*EXERCISE TASKS*
a: According to the blog post on the production server crash, how many disks must be running for a RAID5 setup to survive a crash?
b: Check each statement against the blog post on the production server crash. Reply yes if it agrees and no if it does not, and quote the deciding words each time. (i) The crash took place in the evening. (ii) The crashed server hosted both the ERP application and the ERP database. (iii) The temporary server had 1 GB of RAM.

*SELECTED EXCERPT*
<<<<
Pages

Sunday, May 31, 2009

May'09 Disaster Recovery: Production Lost

Finally, I am able to write on the Production Server Crash that happened at 07:25 am on 14th May '09.

Our server has a 4 disk configuration for RAID5. We had encountered a disk failure couple of weeks back, which was recovered the same day. That was when our ERP Database Files had got corrupted. You can read about it here.

This time, 2 Disks of the RAID5 Configuration crashed and to survive a crash in a RAID5 setup you need minimum 3 disks running. So, everything along with the server went down. The server was hosting our Oracle Forms6i-based ERP Application as well as our Oracle ERP Database.

Initially, I was a little confident as I had my Full Database RMAN Backups available as well as last night's full database export dump file. For the disks in RAID5 Configuration, being kind of an obsolete model, we were not available to carry out the replacements. Our supplier told us that the disks may be available in the Australian Warehouse, and it would take 2-3 weeks to send it to us. As far as business continuity is concerned, there was none in place and we had to make a temporary setup available as earliest as possible. The IT Administrators immediately arranged for a Server where I could build and bring the whole ERP online. I started the Oracle Product Installation [9.2.0, and patched it to 9.2.0.8]. The Oracle Product Installation and Oracle Database creation was too slow. Literally slow, to the extent that it took almost 5-6 hours and the database creation still did not complete. The Server was a Pentium-III 1 GHz single processor, with 1 GB RAM.
>>>>
*INFORMATION SUPPLIED*
<<<<
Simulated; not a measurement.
{"formula": "Fe2As", "space_group": "P4/nmm", "property": "relaxed structure and ground state", "method": {"name": "rev-vdW-DF2", "program": "VASP 6.6.1", "in_general": "The crystal is relaxed with density functional theory in VASP, a plane-wave PAW code, using rev-vdW-DF2, a nonlocal van der Waals functional, with spin. DFT starts from a learned potential's guess (PET-MAD or PET-OMat) where that lies near the starting structure, and from the starting structure too where the guess goes far. A few collinear magnetic orders are tried wherever a moment survives, and the relaxation keeps the starting symmetry unless such an order lowers it. All this is at 0 K, for perfectly ordered crystals, without zero-point energy, spin–orbit coupling or a Hubbard U. VASP gives the energies, forces and stresses, and our own optimiser moves the atoms and the cell, with the stress corrected for the finite cutoff.", "caveats": ["This functional's exchange is a GGA's, which makes a magnetic insulator's gap far too narrow, or closes it. In our test rev-vdW-DF2 gave NiCl₂ 1.0 eV, where HSE06 gave 4.2."]}, "notes": ["This functional's exchange is a GGA's, which makes a magnetic insulator's gap far too narrow, or closes it. In our test rev-vdW-DF2 gave NiCl₂ 1.0 eV, where HSE06 gave 4.2."], "structure": {"origin_choice": 2, "cell": {"a": 3.597, "c": 5.816}, "sites": [["Fe", "2a", 0.75, 0.25, 0], ["Fe", "2c", 0.25, 0.25, 0.3268], ["As", "2c", 0.25, 0.25, 0.733]], "relaxed_in": "rev-vdW-DF2", "starting_structure": "a measured one from the Crystallography Open Database", "before_relaxation": {"space_group": "P4/nmm", "origin_choice": 2, "cell": {"a": 3.627, "c": 5.973}, "sites": [["Fe", "2a", 0.75, 0.25, 0], ["Fe", "2c", 0.25, 0.25, 0.33], ["As", "2c", 0.25, 0.25, 0.735]]}}, "values": {"volume_Å3_per_atom": 12.54, "density_g_per_cm3": 8.24, "formation_energy_eV_per_atom": -0.075, "band_gap_eV": 0.0, "magnetic_order": "antiferromagnetic", "net_spin_moment_μB_per_formula_unit": 0.0, "largest_atomic_spin_moment_μB": 2.13}, "measured": ["Measured at an unlisted temperature: a = 3.627 Å and c = 5.973 Å (Arkiv foer Kemi, Mineralogi och Geologi, B 12, 1, 1935; COD 1011298). Cells that old were often given in kX units, and so may be 0.2% too short. The relaxed volume is 4.2% smaller. In the measured cell, the relaxed fractional coordinates put every atom within 0.02 Å of its measured place."], "notes_on_the_results": {"notes": ["Relaxed Fe₂As: space group P4/nmm, 6 atoms in the primitive cell, 12.54 Å³ per atom, 8.24 g/cm³", "Neighbours: Fe1 has 4 As at 2.38 Å and 8 Fe (4 at 2.54 and 4 at 2.62 Å) [FeAs₄ tetrahedron, angles 98 to 115°]. Fe2 has 5 As (1 at 2.36 and 4 at 2.57 Å) and 4 Fe at 2.62 Å. As has 9 Fe (1 at 2.36, 4 at 2.38 and 4 at 2.57 Å).", "DFT ends in this structure both from the starting structure and from a learned potential's guess.", "Formation energy: −0.075 eV per atom, from ferromagnetic bcc Fe (space group Im-3m) and grey As (space group R-3m).", "Magnetism: antiferromagnetic, with no net moment. Spins are parallel out to 2.62 Å, and opposed in all of the Fe2–Fe2 pairs at 3.24 Å and in none of the Fe1–Fe1 pairs at 3.60 Å. The spins form (001) layers 2.0 Å apart, three up and three down. The moments within atomic spheres, whose radii are about 0.4 of each atom's shortest bond and so grow with it, are Fe1 ±1.17, Fe2 ±2.13 μB.", "This is the lowest state found from 20 collinear starts. On the structure relaxed from parallel spins, rougher runs with fewer k-points give the states these energies in meV per Fe, by the share of pairs that are opposed: this order (none of Fe1–Fe1 at 2.57 Å, none of Fe1–Fe2 at 2.58 Å and all of Fe2–Fe2 at 3.32 Å), −2.9; parallel, 0; 1/4 of Fe1–Fe1 at 2.57 Å, 1/4 of Fe1–Fe2 at 2.58 Å and half of Fe2–Fe2 at 3.32 Å, +44; all of Fe1–Fe1 at 2.57 Å, half of Fe1–Fe2 at 2.58 Å and none of Fe2–Fe2 at 3.32 Å (0.3 to 2.2 μB on Fe), +122. With each relaxed and with the full k-points, this state lies 7.5 meV per Fe below parallel spins. The list leaves out further states, from +48 up.", "Band gap (rev-vdW-DF2): none, so it is a metal. The density of states at the Fermi level, averaged over about 0.1 eV, is 0.98 per eV per atom."]}, "run_times": {"this_calculation": ["VASP, rev-vdW-DF2 single point, 28 runs: from 47 s (6 atoms, 294 k-points, light settings) to 85 min (12 atoms, 144 k-points, spin-polarised, light settings) on 16 vCPUs, summing to 3.5 h.", "VASP, rev-vdW-DF2 single point (24 atoms, 90 k-points, spin-polarised, light settings): 11 min on 32 vCPUs (AMD EPYC).", "The learned potential PET-OMat, finite-difference Hessian to precondition DFT's relaxation, 6 runs: from 11 s (12 atoms) to 16 s (6 atoms) on 4 vCPUs, summing to 80 s.", "VASP, rev-vdW-DF2 relaxation, 6 runs (spin-polarised): from 5.6 min (6 atoms, 100 k-points, 6 steps) to 60 min (12 atoms, 128 k-points, 10 steps) on 16 vCPUs, summing to 2.5 h.", "VASP, rev-vdW-DF2 single point with band energies (12 atoms, 324 k-points, bands at 102 k-points, spin-polarised): 28 min on 16 vCPUs (Intel Xeon).", "Together these used 110 vCPU-hours."]}}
>>>>
*EXERCISE RESPONSES*
a: A minimum of 3 disks.

b: (i) No: "happened at 07:25 am on 14th May '09". (ii) Yes: "The server was hosting our Oracle Forms6i-based ERP Application as well as our Oracle ERP Database". (iii) Yes: "The Server was a Pentium-III 1 GHz single processor, with 1 GB RAM".